The Tax Law Makes It Almost Impossible for 'S Corporations' to Use Equity Crowdfunding
Equity crowdfunding, created by the JOBS Act in 2012, will finally become legal on May 16th. The tax code, however, makes it almost impossible for millions of small businesses to use equity crowdfunding to raise growth capital. The tax law needs to be amended to eliminate this impediment to small firm capital formation.
There are 4.2 million corporations, mostly small businesses, that are S corporations. They have 9.2 million shareholders. S corporations are not double-taxed. Shareholders must report the S corporation’s income on their personal tax returns and pay tax on the income. An eligible corporation may elect to be an S corporation. To be eligible, a corporation may not, among other restrictions, have more than 100 shareholders.

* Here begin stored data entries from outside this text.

Calculated properties

We ran r²SCAN on CdBeO$_{2}$ in P$\bar{4}$2$_{1}$m, no. 113 and found that its theoretical band gap is 0.00 eV.
We ran r²SCAN+U on PtTiF$_{4}$ in Pmma, no. 51 and found that its largest atomic moment is 0.59 μB, its magnetisation is 0.07 T, its size of the spin polarisation at Fermi level is 86 % and its lead of parallel spins over the best other order is 6 meV per magnetic atom.
When LiFe$_{3}$Mo$_{2}$O$_{8}$ in C2/m, no. 12 is calculated with r²SCAN+U, the volume is 11.1 Å³/atom.
When CaRuSiO$_{5}$ in C2/c, no. 15 is calculated with r²SCAN, the bulk modulus is 137 GPa.
When ZnWS4 in I-4 is calculated with r²SCAN+rVV10, the energy of formation is -0.54 eV/atom.
We ran r²SCAN on ZrNH in F$\bar{4}$3m, no. 216 and found that its relative energy of the ZrBeSi-type form is 60 meV per atom.
When MoCrRh5Pt in Amm2 is calculated with r²SCAN, the bulk modulus is 263 GPa.
We ran r²SCAN on W$_{3}$SiN$_{6}$ in P2$_{1}$, no. 4 and found that its density is 10.20 g/cm³, its energy above competing phases is 47 meV/atom and its cohesive energy is 6.42 eV/atom.
We ran r²SCAN+rVV10 on CoSb2Te5 in P3 and found that its volume is 29.4 Å³/atom.
We ran r²SCAN on AgAl$_{3}$O$_{5}$ in C2/m, no. 12 and found that its density is 5.01 g/cm³ and its cohesive energy is 5.84 eV/atom.
When GaNbWS$_{5}$ in P6$_{3}$mc, no. 186 is calculated with r²SCAN+rVV10, the energy of formation is -0.93 eV/atom.
When CoFeIn$_{2}$AlO$_{7}$ in P6$_{3}$mc, no. 186 is calculated with r²SCAN+U, the shear modulus is 69 GPa and the Young's modulus is 184 GPa.
We ran r²SCAN+DMFT at 600 K with a fixed double counting on Lu$_{3}$FeCo$_{2}$C$_{3}$ in P4$_{2}$/mmc, no. 131 (double counting: fixed, bands: r2scan, kelvin: 600) and found that its magnetic ions' share of the states at the poorer edge of the gap by DMFT, taken as 0 if there is no gap or a wide band sets it is 0.00 %.
When AlSnTaO$_{6}$ in P2, no. 3 is calculated with r²SCAN+rVV10, the theoretical band gap is 3.46 eV.
We ran r²SCAN on Ti3SiC2 in P63/mmc and found that its density is 4.51 g/cm³, its energy above competing phases is -9 meV/atom, its cohesive energy is 6.59 eV/atom and its states at Fermi level is 0.36 per eV per atom. Experimentally, it has a density of 4.4 g/cm³.
When Ba$_{4}$MnFeTa$_{2}$O$_{12}$ in P4$_{2}$/mmc, no. 131 is calculated with r²SCAN, the net moment is 0.00 μB/atom.
When CoThCl$_{6}$ in P2$_{1}$/c, no. 14 is calculated with r²SCAN+U+rVV10, the volume is 25.8 Å³/atom.
We ran LDA on Pd$_{3}$Tl in P6$_{3}$/mmc, no. 194 and found that its net moment is 0.00 μB/atom.
We ran r²SCAN, by a search for non-collinear orders on L12 Mn3Ge in Pm-3m and found that its net moment with spins free to turn is 3.68 μB per formula unit.
We ran r²SCAN on ScV$_{2}$Re$_{3}$C$_{4}$ in P6$_{3}$/mmc, no. 194 and found that its net moment is 0.00 μB/atom.
When D8m Mo$_{5}$Si$_{3}$(100) is calculated with r²SCAN, the work function is 4.07 eV.
We ran r²SCAN+rVV10 on ScGaSb$_{2}$ in R3m, no. 160 and found that its net moment is 0.00 μB/atom.
When HfMnNiZn$_{2}$Ge$_{4}$ in P3m1, no. 156 is calculated with r²SCAN, the volume is 18.1 Å³/atom.
When Fe$_{13}$Sn$_{3}$ in Pm$\bar{3}$m, no. 221 is calculated with r²SCAN, the bulk modulus is 142 GPa.
When Si$_{2}$O$_{3}$I$_{2}$ in C2, no. 5 is calculated with HSE, the theoretical band gap is 5.32 eV.
We ran r²SCAN on GaHfBO$_{5}$ in P2$_{1}$/c, no. 14 and found that its density is 6.70 g/cm³ and its cohesive energy is 6.53 eV/atom.
When Rb$_{2}$PdCr$_{2}$Te$_{2}$Se$_{2}$ in Fmm2, no. 42 is calculated with HSE, the mean altermagnetic splitting in HSE06 is 0.109 eV.
When MnCr$_{5}$N$_{3}$ in Cm, no. 8 is calculated with GGA-PBEsol, the largest atomic moment is 1.33 μB, the magnetisation is 0.14 T, the size of the spin polarisation at Fermi level is 6 % and the lead of parallel spins over the best other order is 10 meV per magnetic atom.
When Ca$_{2}$MgZnAs$_{2}$Cl$_{2}$ in P2$_{1}$/m, no. 11 is calculated with HSE, the theoretical band gap is 1.97 eV.
When PdTaBO$_{6}$ in P4$_{2}$/m, no. 84 is calculated with r²SCAN, the energy of formation is -1.79 eV/atom.
When MnFe$_{3}$F$_{10}$ in C2/m, no. 12 is calculated with r²SCAN+U, the energy of formation is -2.65 eV/atom.
We ran r²SCAN+U on hematite (Fe$_{2}$O$_{3}$) and found that its lead of the best altermagnetic order over the best other is 69.9 meV per magnetic atom.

The Securities Act of 1933 makes it generally illegal to sell securities unless the offering is registered with the Securities and Exchange Commission (SEC). Making a registered offering (often called “going public”) is a very expensive proposition and well beyond the means of most small and start-up companies. The SEC estimates that an initial public offering (IPO) typically costs $2.5 million in legal, accounting and other costs and that public companies have continuing compliance costs of about $1.5 million.

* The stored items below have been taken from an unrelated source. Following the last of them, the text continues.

First-principles data

| formula | space group | case | method | remark | result |
|---|---|---|---|---|---|
| ZrYGe | I4/mmm | As on the Ge site, 1 in 10 | r²SCAN | - | density of states within about 0.4 eV of the Fermi level 0.967 states/eV per atom |
| AgTi2 | I4/mmm | Au on the Ti site, 1 in 18 | GGA-PBEsol | - | density of states within about 0.4 eV of the Fermi level 0.855 states/eV per atom |
| SnGaAuZr | Pmmm | Al on the Ga site, 1 in 8 | GGA-PBEsol | - | density of states within about 0.4 eV of the Fermi level 0.426 states/eV per atom |
| L12 FeNi3 | Pm-3m | Pb on the Ni site, 1 in 24 | AM05 | - | density of states within about 0.4 eV of the Fermi level 0.980 states/eV per atom; spin polarisation near the Fermi level -62.90 %; largest spin moment on one atom 2.862 μB |
| Cu4Ca2GeAs3 | C222 | P on the As site (4-fold site), 1 in 9 | LDA | - | density of states within about 0.4 eV of the Fermi level 0.286 states/eV per atom |
| SnGaMg5 | P4/mmm | Si on the Ga site, 1 in 8 | GGA-PBEsol | doubtful | density of states within about 0.4 eV of the Fermi level 0.286 states/eV per atom |
| SnCd3Te4 | Pm-3m | - | r²SCAN | - | density of states within about 0.4 eV of the Fermi level 0.180 states/eV per atom; shear modulus (Hill average) 25.65 GPa; Young's modulus (Hill average) 66.10 GPa; energy of mixing from SnTe and CdTe in the Fm-3m structure -12.04 meV/atom; Poisson's ratio (Hill average) 0.288; longitudinal speed of sound in a polycrystal 3.529 km/s |
| Sn3VSSe7 | Cm | - | BEEF-vdW | - | density of states within about 0.4 eV of the Fermi level 0.405 states/eV per atom; spin polarisation near the Fermi level 40.59 %; largest spin moment on one atom 1.122 μB |
| FeCo2Si | Fm-3m | Sb on the Si site, 1 in 8 | r²SCAN | doubtful | density of states within about 0.4 eV of the Fermi level 0.415 states/eV per atom; spin polarisation near the Fermi level -33.17 % |
| NbMo3S4Se4 | P-6m2 | As substituting for Se (next to 3 Nb), 1 in 16 | rVV10 | - | density of states within about 0.4 eV of the Fermi level 0.251 states/eV per atom |
| TaHf2Mg3N6 | C2/m | - | r2SCAN+rVV10 | - | density of states within about 0.4 eV of the Fermi level 0.157 states/eV per atom |
| Sc5Rh2Au | Fmmm | neutral Au vacancy, 32-atom cell | HSE | - | density of states within about 0.4 eV of the Fermi level 0.669 states/eV per atom |
| La4GeP2Se | P2/m | neutral interstitial La, 32-atom cell | GGA-PBEsol | - | density of states within about 0.4 eV of the Fermi level 0.353 states/eV per atom |
| Ga7ZnCa2 | P-4m2 | neutral C at an interstitial site, 30-atom cell | r²SCAN | - | density of states within about 0.4 eV of the Fermi level 0.235 states/eV per atom |
| InRhIrTi | I-4m2 | Mo on the Ti site, 1 in 8 | HSE | - | density of states within about 0.4 eV of the Fermi level 0.266 states/eV per atom; spin polarisation near the Fermi level 5.20 %; largest spin moment on one atom 0.896 μB |
| V3Cr4 | R3m | - | HSE12s | doubtful: it relaxed to a cell whose proportions differ from the given one's by over 8% | density of states within about 0.4 eV of the Fermi level 0.520 states/eV per atom |
| AuPt2Mg3 | P4/mmm | neutral Pt vacancy, 54-atom cell | HSE12s | - | density of states within about 0.4 eV of the Fermi level 0.219 states/eV per atom |
| Rh3Ta | R-3m | - | LDA | - | density of states within about 0.4 eV of the Fermi level 0.581 states/eV per atom |
| Sn2TaS2Se4 | P3m1 | neutral Se vacancy (site 2 of 4), 36-atom cell | r2SCAN+D3(BJ) | - | density of states within about 0.4 eV of the Fermi level 0.248 states/eV per atom |
| Fe5Co7Pt2 | C2/m | neutral Pt-on-Fe antisite (next to 8 Co), 28-atom cell | r²SCAN | - | density of states within about 0.4 eV of the Fermi level 0.631 states/eV per atom; spin polarisation near the Fermi level -58.91 %; net spin moment of the cell 54.75 μB; largest spin moment on one atom 3.111 μB |
| La2Ir3Ga | R-3m | neutral La vacancy, 24-atom cell | rev-vdW-DF2 | - | density of states within about 0.4 eV of the Fermi level 0.590 states/eV per atom |
| Sr3Mg4Au4 | Immm | neutral Mg-on-Au antisite (8-fold site), 33-atom cell | GGA-PBEsol | - | density of states within about 0.4 eV of the Fermi level 0.518 states/eV per atom |
| Mo2WNbSe8 | Imm2 | neutral Mo on the Se site (site 4 of 4), 24-atom cell | r2SCAN+rVV10 | - | density of states within about 0.4 eV of the Fermi level 0.144 states/eV per atom |
| Zr7C3N4 | C2/m | neutral interstitial N, 42-atom cell | HISS | - | density of states within about 0.4 eV of the Fermi level 0.204 states/eV per atom |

The 2012 JOBS Act was a bipartisan achievement of consequence. It improves the regulatory environment for entrepreneurial capital formation. It established a crowdfunding exemption from the Securities Act registration requirements which is designed to allow small companies to use the internet to raise up to $1 million of capital in small amounts from a large number of investors. The crowdfunding exemption will be effective May 16, 2016.

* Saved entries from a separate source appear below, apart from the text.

First-principles data

ωB97X-D3(BJ) run on gaseous As(NH2)⁻, doublet, anion of: amidoarsenic finished: As-N internuclear distance = 1.905 Å
transition-state theory on r2SCAN+rVV10 run on W (110), bare, reaction Ru(tmm)(CO)3 → Ru(tmm)(CO)2* + CO* (Ru(tmm)(CO)3 = tricarbonyl(trimethylenemethane)ruthenium) at a full inhibitor layer of butylphosphonic acid (bound by BuPO3H2 → PC4H10O3* + ½ H2; 5.4 per nm²), cell footprint 1.48 nm², gas pressure set to 10 Pa (remark: not checked against measurements; from a constrained structure, not a true saddle; the inhibitors move aside, over an unknown barrier; with estimated vibrations) finished: log10 A (s⁻¹), reaction from the adsorbed state, 250 °C = 10.4, log10 of the first-order rate constant for reaction of the adsorbed species, in s⁻¹, at 250 °C = -67.2
r2SCAN+rVV10 run on unsupported (210) nanosheet of 16 cation layers taken from cubic rock-salt MgO (Fm-3m), 2×1 slab, coverage of 4 H2O per 39 Å² on each face (remark: the same calculation in HSE06 missed its lab check; sensitive to the arrangement of H; the k-mesh can miss a band edge) finished: ionisation energy from the bulk band edge (mean of both faces) = 4.13 eV
HSE06 run on polar orthorhombic hafnium(IV) oxide (Pca21), nitrogen atom occupying an oxygen lattice site (N_O), charge 0, spin 1/2, on the O site with 3 Hf at a mean 2.10 Å, about C1 symmetry, nucleus: O with 4 Hf at 2.13 to 2.24 Å, 2.78 Å from the atom with the most spin (remark: the electron may be partly the host's own) finished: site-projected net spin of p character (PAW sphere) = 0.019 electrons
r2SCAN run on glassy Ga2O3, Ga atom (with a share of the trapped electrons; neighbours O at 1.91, 1.93 and 1.95 Å; nearest metal Ga at 2.45 Å; 1.14 Å from the defect) at an O vacancy holding one H (charge -1; as H on metal; the missing O was bonded to 3 Ga; nearest metals Ga at 1.1 Å, Ga at 1.6 Å, Ga at 2.5 Å, Ga at 3.1 Å and Ga at 3.4 Å) (remark: not checked against measurements; a learned potential made the glass; metals trap two of the electrons, and in HSE06 such forms are almost never as stable as charge +1; without the cell's charged background, about 0.2 eV higher per unit of positive charge; with the core hole its sign may differ) finished: Ga 1s BE shift (initial state only) vs. mean Ga BE of the defect-free film = 0.29 eV, initial-state Ga 1s core-level binding energy shift relative to the same atom in the defect-free structure = 0.32 eV
HSE06 run on Cl on O's site in amorphous In-Zn oxide (In:Zn = 1:3), at an O site originally bonded to In at 2.08 Å, In at 2.11 Å, Zn at 2.15 Å, In at 2.35 Å (remark: a learned potential made the glass; not checked against measurements; one site in one model; in a larger cell the conduction band may take its electrons) finished: Ec − ε(1+/1-) = -1.53 eV
r2SCAN molecular dynamics run on single MoS2 sheet, one impact of a neutral 5 eV Cl atom, projectile launched perpendicular to the surface, aimed to miss one top-layer sulfur atom by 1.44 Å and another by 1.89 Å, 0 K target, depths taken from the highest host atom, negative above it (remark: one trajectory, not a mean) finished: slab KE at t = 89.7 fs = 1.93 eV, slab KE at t = 108.2 fs = 1.36 eV, slab KE at t = 127.2 fs = 1.13 eV, slab KE at t = 147.3 fs = 2.03 eV, slab KE at t = 190.8 fs = 1.59 eV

So-called Regulation A plus, also created by the JOBS Act, expands Regulation A to allow companies to raise up to $50 million from the public. The new Regulation A rules were effective June 19, 2015. While generally imposing greater obligations on the companies using it, it too allows companies to raise capital from a large number of small investors.
The problem is that if an S corporation is raising small amounts of capital from a large number of investors using either the crowdfunding exemption or Regulation A plus, it will quickly have more than 100 shareholders and be disqualified as an S corporation. That means the corporation will be double-taxed at both the entity level and the shareholder level. A company that raises $1,000 each from 101 shareholders will have raised only $101,000 but no longer be eligible for S corporation status.
Well-advised S corporations will be told simply that they cannot practically use crowdfunding or Regulation A. They will then have to either use less attractive means of raising capital or do without the investment altogether. Less well-advised S corporations will use crowdfunding to raise capital and then find, when they consult with an accountant to file their tax return, that they are no longer qualified to be an S corporation and may be on the hook for a large tax.
Rep. French Hill, R-Ark., has introduced legislation (H.R. 4831) that would address this problem. The legislation would amend the Internal Revenue Code so that shareholders who only acquired their shares via a crowdfunding offering or a Regulation A offering would not count towards the 100 shareholder S corporation limit. This legislation would eliminate an important impediment to capital formation for small S corporations and promote job creation, innovation and higher wages.